Governor’s DOC report incomplete, senators say

OLYMPIA — Sens. Mike Padden, R-Spokane Valley, and Steve O’Ban, R-Pierce County, said Thursday a new report from the governor’s office regarding the Department of Corrections sentencing fiasco ignores troubling indications of mismanagement at the highest level of the agency.

The governor’s report, released while the Senate Law and Justice Committee conducts an independent investigation, downplays the importance of a troubled computer project at the agency and decisions by top officials to give it the lion’s share of resources available, the senators said. 

“The governor’s report demonstrates we did the right thing by launching our own investigation in the Senate,” said Sen. Mike Padden, R-Spokane Valley, chairman of the Law and Justice Committee. The testimony we heard today in committee raises serious questions about the misallocation of resources within the department, at a time when one of the biggest management failures in the history of Washington state government was taking place. Unfortunately, the governor’s report fails to see cause and effect.

“We look forward to getting at the rest of the story.”

The comments followed the second day of testimony in the Senate inquiry into the improper early release of more than 3,200 prisoners over a 13-year period starting in 2002. Although the department was notified of its sentence-calculation errors in 2012, the agency did not fix its computer software and continued to release prisoners early. Two people were killed by former inmates who should have been behind bars, and numerous other crimes were committed, according to police reports.

In Thursday’s testimony, former information technology managers said fixes were delayed because of a computer project that placed such a strain on resources that it “blocked out the sun.” The so-called “Strong-R/Advanced Corrections” project, a computer system to determine the level of risk posed by various inmates, was a personal priority of former Secretary Bernie Warner, who led the agency from 2011 until late last year. The information technology officials described the effort as a troubled and possibly failed project, managed by a consulting firm that “wrote bad code.” Warner ignored staff advice to find a new vendor, they said, despite red flags about performance and behavior, and noted that Warner had a close personal relationship with the firm’s owner.

Earlier testimony established that the department’s information technology department had requested that a high priority be placed on fixing the software problems, but someone further up the chain of command formally downgraded the request.

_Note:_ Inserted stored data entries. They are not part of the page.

DFT results

rutile-structured TiO2 with 2 aluminum substituted for titanium and 1 missing oxygen atom per 16 formula units, epitaxial (100) film at a biaxial strain of -2%, most stable of the arrangements tested, Cm phase by r²SCAN+rVV10 (remark: not checked against measurements; the rutile cell can't hold a distortion that may lower it) -> effective coordination number of Ti 5.6, largest displacement of Ti from its ideal site 0.38 Å, largest displacement of O from its ideal site 0.19 Å
amorphous In-Zn oxide (In:Zn = 1:1), Zn atom (bonded to 4 O; 3.48 Å from the defect) at an O vacancy holding one H (charge -1; as H on metal; the missing O was bonded to 2 In and 1 Zn; nearest metals In at 1.6 Å, In at 1.8 Å, Zn at 2.3 Å, In at 3.2 Å and In at 3.3 Å) by DFT-r2SCAN (remark: not checked against measurements; a learned potential made the glass; the structure isn't a minimum in HSE06; it may ionize in a larger cell; metals trap two of the electrons, and in HSE06 such forms are almost never as stable as charge +1; without the cell's charged background, about 0.2 eV higher per unit of positive charge; with the core hole its sign may differ) -> initial-state Zn 1s binding-energy shift (relative to its element's mean in the defect-free film) -0.03 eV, initial-state Zn 1s binding-energy shift (relative to the same atom without the defect) -0.20 eV
a-In-Ga-O (cation ratio In:Ga = 1:2), Ga atom (bonded to 5 O and 1 H; to 5 O without the defect; 2.08 Å from the defect) at interstitial H (charge -1; as H on metal; nearest metals Ga at 1.5 Å, Ga at 2.1 Å, In at 2.8 Å, Ga at 2.8 Å and In at 2.9 Å) by LAK on r²SCAN geometries (remark: such values missed their lab check; a learned potential made the glass; usually not the lowest form at this charge) -> quadrupole coupling C_Q of ⁷¹Ga 20.1 MHz
low-density amorphous InGaZnO4 (4.75 g/cm³), O atom (bonded to 3 In; 3.95 Å from the defect) at an O vacancy (charge 0; the missing O was bonded to 2 In and 1 Ga; nearest metals Ga at 1.9 Å, In at 1.9 Å, In at 2.4 Å, Zn at 3.3 Å and Zn at 3.4 Å) by HSE06 on r²SCAN geometries (remark: such values missed their lab check; a learned potential made the glass; the structure isn't a minimum in HSE06) -> quadrupole coupling C_Q of ¹⁷O 5.67 MHz
a-Al2O3 functionalized with OH at 7.2 groups/nm², Cl atom (bonded to Hf; accepting an H bond from O) of intact adsorbed HfCp2Cl2, at a coverage of 0.90/nm² by r²SCAN on r²SCAN+rVV10 geometries (remark: one small patch, and a learned potential made the glass; the surface is metastable, as it has a lower form) -> Bader charge of Cl (ground state) -0.70 e, Bader charge of Cl (with the core hole, counting its charge) 0.03 e, adsorbate's gain of Bader electrons with the core hole (which overstates the charge transfer) 0.09
Si(110), each top Si atom capped by one H, after adsorption of 9.6 H nm⁻², 1.25 nm² supercell by r²SCAN+rVV10 (remark: a rebuilt layer, which a real surface needn't reach) -> mean Bader charge before the modification (lifted surface Si bonded to 1 H of the added atoms) 0.67 e, mean length of the intact back bonds to Si before the modification (lifted surface Si bonded to 1 H of the added atoms) 2.344 Å, mean length of the intact back bonds to Si after the modification (lifted surface Si bonded to 1 H of the added atoms) 2.341 Å
gas-phase reaction HfF4(py) → HfF4 + pyridine, py: pyridine by PBE0-D3(BJ) (remark: not checked against measurements) -> bond dissociation enthalpy at 298 K 102.7 kJ/mol, reaction entropy at 298 K and 1 bar 146 J/(mol K)
amorphous HfO2 with 6.7 OH per nm², reaction [C5H13O2Si]* + Ru(tmm)(CO)3 → [C5H13O2Si]Ru(tmm)(CO)2* + CO (Ru(tmm)(CO)3 = tricarbonyl(trimethylenemethane)ruthenium) at a full inhibitor layer of trimethoxy(propyl)silane (bound by Si(nPr)(OMe)3 + H* → SiC5H13O2* + CH4O; 2.5 per nm²), less one molecule per cell,, 1.19 nm² cell by r²SCAN+rVV10 (remark: not checked against measurements; an unconfirmed saddle; one patch of a glass that a learned potential made) -> transition-state energy (relative to the separated reactants) 1.15 eV, activation barrier (from the adsorbed state) 1.85 eV
decomposition of adsorbed CHC to adsorbed CH and adsorbed atomic carbon on the Mo(110) surface by optB88-vdW//rev-vdW-DF2 (remark: the same calculation in rev-vdW-DF2 missed its lab check) -> activation barrier from the adsorbed reactant 1.31 eV
PtAl in P2_13, No. 198, free-standing [100] NW (diameter 0.55 nm), modeled as a periodic Al4Pt4 cell of 8 atoms by DFT-r2SCAN (remark: partly reconstructed from the ideal cut) -> mean change in bond length on relaxing from the ideal cut 4.1 %, largest distance between nuclei across the wire 3.7 Å
c-C5H5(a) → c-[CCHCHCHCH](a) + H(a) on CoSi2(111) (Si-terminated) by rev-vdW-DF2 (remark: not checked against measurements) -> reaction energy (each species adsorbed separately) -0.11 eV
clean Co(0001), reaction MoCl4* → MoCl3* + Cl* (further dissociation; following MoCl5 → MoCl4* + Cl*; the grafted Mo is bonded to seven Co of the surface), 0.84 nm² supercell by transition-state theory on rev-vdW-DF2//r²SCAN+rVV10 (remark: not checked against measurements; its electronic state is in doubt) -> log10 of the rate constant of crossing the barrier in s⁻¹ (100 °C) 10.2, log10 of the rate constant of crossing the barrier in s⁻¹ (200 °C) 10.8, log10 of the rate constant of crossing the barrier in s⁻¹ (300 °C) 11.2, log10 of the rate constant of crossing the barrier in s⁻¹ (400 °C) 11.5
CO adsorbed on Ru(0001) precovered with 5.9 CO per nm², 1.02 nm² cell by rev-vdW-DF2 -> net Bader charge on the adsorbate -0.21 e, work function change on adsorption 0.10 eV, highest harmonic wavenumber of the adsorbate 1963 cm-1
amorphous SiO2 with a free OH density of 1.4 nm⁻², etch step (*O)3Si(OH) + H2O(g) → (*O)2Si(OH)2 + *OH (H2O breaking the Si-O back bond), initial d(Si-O) = 1.62, 1.64, 1.64, 1.66 Å at the reacting Si, 1.66 Å bond broken, cell area 1.45 nm² by rev-vdW-DF2//r²SCAN+rVV10 (remark: not checked against measurements; one patch of a glass that a learned potential made; one site of one small amorphous model; the surface is metastable, as it has a lower form) -> adsorption energy before reaction (negative if bound) -1.00 eV
rhodium in Fm-3m, No. 225, suspended (111)-oriented film, 0.66 nm in thickness,, 3 atomic layers thick, top surface covered by an ordered fluorine overlayer at 8 atoms nm⁻² by RPBE on rescaled r²SCAN geometries (remark: not checked against measurements) -> adsorption energy per F atom (against ½ F2, negative if bound, without zero-point energy) -2.20 eV
magnesium oxide, magnesium-site vanadium, charge-neutral, N↑ − N↓ = 3 by HSE06 (partly with r²SCAN force constants) + T-matrix and Boltzmann transport (remark: the same calculation in r2SCAN missed its lab check; leaves out scattering by the defect's spin or reorientation) -> threshold defect concentration (lowering the lattice thermal conductivity at 300 K by 10%) 1.1e+20 cm⁻³
bare TiN(100), tricarbonyl(2,3-dimethylbutadiene)ruthenium adsorbed, 1.16 nm² cell by transition-state theory on r²SCAN+rVV10 (remark: not checked against measurements) -> Arrhenius activation energy of molecular desorption (250 °C) 1.75 eV, log10 of the prefactor of molecular desorption in s⁻¹ (250 °C) 20.4, log10 of the rate constant of molecular desorption in s⁻¹ (150 °C) -0.4, log10 of the rate constant of molecular desorption in s⁻¹ (250 °C) 3.6, log10 of the rate constant of molecular desorption in s⁻¹ (350 °C) 6.3, log10 of the rate constant of molecular desorption in s⁻¹ (450 °C) 8.2
the gas-phase dissociation BMe2(PH3) → BMe(PH3) + CH3 by PBE0-D3(BJ)//ωB97X-D3(BJ) (remark: not checked against measurements; a ground state's spin is unsure) -> bond dissociation energy at 0 K 3.84 eV
Pd2Si in P-62m, (10-11) surface, outer planes as cut: Pd/Pd/Pd/Pd at depths of 0.0/0.5/0.8/1.1 Å by optB88-vdW//rev-vdW-DF2 (remark: not checked against measurements) -> surface energy (at mid-range chemical potentials) 2.02 J/m²
gas-phase reaction ReCp(CO)2(thf) → ReCp(CO)2 + THF, thf: tetrahydrofuran by ωB97M(2)//PBE0-D3(BJ) (remark: not checked against measurements) -> bond dissociation enthalpy at 298 K 139.4 kJ/mol
reaction GeCl2I2(g) + e⁻ → GeCl2I(g) + I⁻(g) by r²SCAN-D4//ωB97X-D3(BJ) (remark: not checked against measurements) -> thermochemical threshold energy at 0 K -0.68 eV
non-crystalline In–Ga–Zn oxide with [In]:[Ga]:[Zn] = 3:1:2, O atom (bonded to 2 In and 1 Ga at 1.82 to 2.13 Å), non-defective cell, melt-quench realization 3 by r²SCAN with semicore states (remark: such values missed their lab check; a learned potential made the glass) -> quadrupole coupling C_Q of ¹⁷O 4.68 MHz
a single Cu adatom on Cu(111) with Bi in a quarter of its top layer by DFT-PBEsol (remark: not checked against measurements; the added element's arrangement is assumed) -> hopping diffusion barrier in the easiest direction 0.440 eV, barrier for exchange with a surface atom 0.769 eV
HfF4(100) with a single HfF4 unit added, ligand transfer F* + BCl3 → Cl* + BFCl2, which hands Cl to the added Hf atom (originally bonded to 6 F), 1.52 nm² supercell by ωB97M-V//r²SCAN+rVV10 (remark: r2SCAN+rVV10 missed its lab check on barriers; a higher saddle may lie on the way) -> activation barrier (from the adsorbed state) 0.58 eV, transition-state energy (relative to the separated reactants) -0.36 eV, reverse barrier (from the adsorbed products) 0.32 eV, overall barrier (largest rise from any state to a later one, desorption included) 0.58 eV
non-crystalline In–Ga–Zn oxide with [In]:[Ga]:[Zn] = 4:2:3, Zn atom (bonded to 4 O; 3.76 Å from the defect) at interstitial H (charge +1; as a hydroxyl; nearest metals Ga at 2.4 Å, In at 2.7 Å, Ga at 2.8 Å, In at 2.8 Å and In at 2.8 Å) by HSE06 on r²SCAN geometries (remark: such values missed their lab check; a learned potential made the glass) -> quadrupole coupling C_Q of ⁶⁷Zn -22.9 MHz
amorphous In-Ga-Zn oxide (In:Ga:Zn = 1:1:2), In atom (bonded to 5 O; 2.94 Å from the defect) at an O vacancy (charge 0; the missing O was bonded to 1 Ga and 3 Zn; nearest metals Ga at 1.4 Å, Zn at 1.7 Å, Zn at 2.0 Å, Zn at 2.2 Å and In at 2.9 Å) by LAK on r²SCAN geometries (remark: such values missed their lab check, which had only other elements; a learned potential made the glass) -> quadrupole coupling C_Q of ¹¹⁵In 278 MHz
non-crystalline In–Ga–Zn oxide with [In]:[Ga]:[Zn] = 2:2:1, Zn atom (bonded to 5 O at 1.97 to 2.14 Å), non-defective cell, melt-quench realization 1 by r²SCAN with semicore states (remark: such values missed their lab check; a learned potential made the glass) -> quadrupole coupling C_Q of ⁶⁷Zn 9.8 MHz
Ca-substituted m-phase HfO2 (P21/c) with a Ca cation fraction of 6.25% and a compensating O-vacancy fraction of 3.12%, epitaxially strained to the (111) plane of the polar phase at +2% biaxial strain, in its own lowest-energy orientation, single Hf30Ca2O62 SQS by HSE06 on r²SCAN+rVV10 geometries (remark: not checked against measurements) -> computed band gap (counting any defect levels) 5.09 eV
gas-phase reaction Si(OMe)4 → SiH(OMe)3 + HCHO by PBE0-D3(BJ) (remark: not checked against measurements) -> activation enthalpy at 298 K (one step) 310.5 kJ/mol, activation entropy at 298 K and 1 bar (one step) -10 J/(mol K)
O vacancy in a stack of amorphous HfO2 and amorphous SiO2 between TiN(001) electrodes with 1.7 more O per nm², 6.5 Å from the electrode's outer plane at interface 1 (with the amorphous HfO2), in the amorphous HfO2, at a site bonded to 3 Hf, 8.6×10¹³ per cm² by LAK (remark: one site in one model) -> charge state at the electrode's Fermi level 0.00 e, number of Bader electrons that the electrode gains from the defect -0.04
reaction Ni(iPr-amd)2* → Ni(iPr-amd)* + iPr-amd* on Ni/Si-terminated NiSi(111), iPr-amd: N,N'-diisopropylacetamidinate by r²SCAN+rVV10//rev-vdW-DF2 (remark: this method puts whole depositions too far uphill) -> reaction energy (each species adsorbed separately) -2.86 eV
one He atom on free-standing monolayer 1H-WSe2 with two Se vacancies, one in each face and as close as they can be, physisorbed by r²SCAN+rVV10 -> distance from the sheet's mid-plane 3.99 Å, lateral distance from the defect's centre 0.04 Å, Bader charge of He -0.01 e, shortest distance from the guest He to the sheet's W 4.30 Å, shortest distance from the guest He to the sheet's Se 3.91 Å, largest displacement of an atom of the sheet 0.00 Å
Calculated properties

Calculations on the rubidium telluride Rb2Te3 (Pnma) with r2SCAN yield a density of 4.39 g/cm³, an energy above competing phases of -28 meV/atom and a cohesive energy of 2.54 eV/atom.
With r2SCAN, we obtain for the lanthanum aluminum hydride LaAlH6 (R-3m) a density of 3.69 g/cm³, an energy above competing phases of -52 meV/atom and a cohesive energy of 3.12 eV/atom.
Calculations on BeBP3O10 (P21) with r2SCAN+rVV10 yield a density of 2.14 g/cm³ and a cohesive energy of 5.75 eV/atom.
With r2SCAN, we obtain for Li7Be4Si3B (P-43m) a density of 1.74 g/cm³, a cohesive energy of 3.09 eV/atom and a states at Fermi level of 0.208 per eV per atom.
With r2SCAN+rVV10, we obtain for intermetallic LiMnBi (P4/nmm) a density of 6.31 g/cm³, an energy above competing phases of 48 meV/atom and a cohesive energy of 2.83 eV/atom.
Calculations on LaB2N2 (Cmmm) with r2SCAN yield a density of 5.49 g/cm³, an energy above competing phases of 137 meV/atom, a cohesive energy of 6.40 eV/atom and a states at Fermi level of 0.15 per eV per atom.
Calculations on the scandium platinum phosphide ScPtP (P63mc) with r2SCAN+rVV10 yield a density of 8.95 g/cm³, a cohesive energy of 5.95 eV/atom and a states at Fermi level of 0.353 per eV per atom.
Calculations on Ge2(OH)3F (P31m) with r2SCAN yield a density of 3.17 g/cm³, an energy above competing phases of 135 meV/atom and a cohesive energy of 3.91 eV/atom.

{"compound": "BaPd2In2Ga intermetallic", "space_group": "P4/mmm", "method": "r²SCAN", "electrons per atom (filled shells, Ba 5p)": 5.9, "band centre from the Fermi level (filled shells, Ba 5p) [eV]": -14.00, "electrons per atom (filled shells, Pd 4d)": 9.3, "band centre from the Fermi level (filled shells, Pd 4d) [eV]": -3.28, "electrons per atom (filled shells, In 5s)": 1.3, "band centre from the Fermi level (filled shells, In 5s) [eV]": -5.41}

{"compound": "GdHg3In4", "space_group": "I4/mmm", "method": "DFT (r2SCAN)", "V/N [Å³ per atom]": 24.9}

“We had several witnesses emphasize the fact that resources were drawn away from this fix, at the very moment the department should have been making it a top priority,” O’Ban said. “They said the state’s consultant, Assessment.com, was incompetent and caused IT resources to be diverted to Strong-R. At first glance, this appears to be a hole in the governor’s analysis.”

Warner resigned Oct. 16 to take a job with a private corrections and job-training company based in Salt Lake City. Warner has been invited to offer public testimony but has not confirmed whether he will attend the hearings.

The Senate’s independent investigation will continue next week, with additional witnesses testifying at an 8 a.m. Monday session. 

 

COMMENTS FROM THURSDAY’S HEARING

Doug Hoffer, chief information officer from 2011 to 2014, on his decision to resign: “I was convinced it [Strong-R/Advanced Corrections] may not be successful and I did not want to continue to do that.”

Peter Jekel, acting chief information officer in 2014: “It [Strong-R/Advanced Corrections] didn’t smell right – if you were in a fish market, you wouldn’t buy that fish.”

On Warner’s attention to other IT issues: “Benign neglect would be too nice.”

And: “On all the issues I brought up, all I got was a polite listen… then I was told this is what we are going to do.”

Ira Feuer, hired last year as chief information officer of the Department of Corrections, describing his conversation with Wendy Stigall, the records administrator who flagged the sentencing issue for correction. “She told me about an issue that had been out there for several years. …I could tell it had been awhile, and she was very frustrated by it.”

On determining the extent of the problem: “When we started, we didn’t know the extent of the problem… but as soon as we ran a query and did a recalculation on early-release dates, it pulled up thousands of names. That’s when everyone knew it was critical.”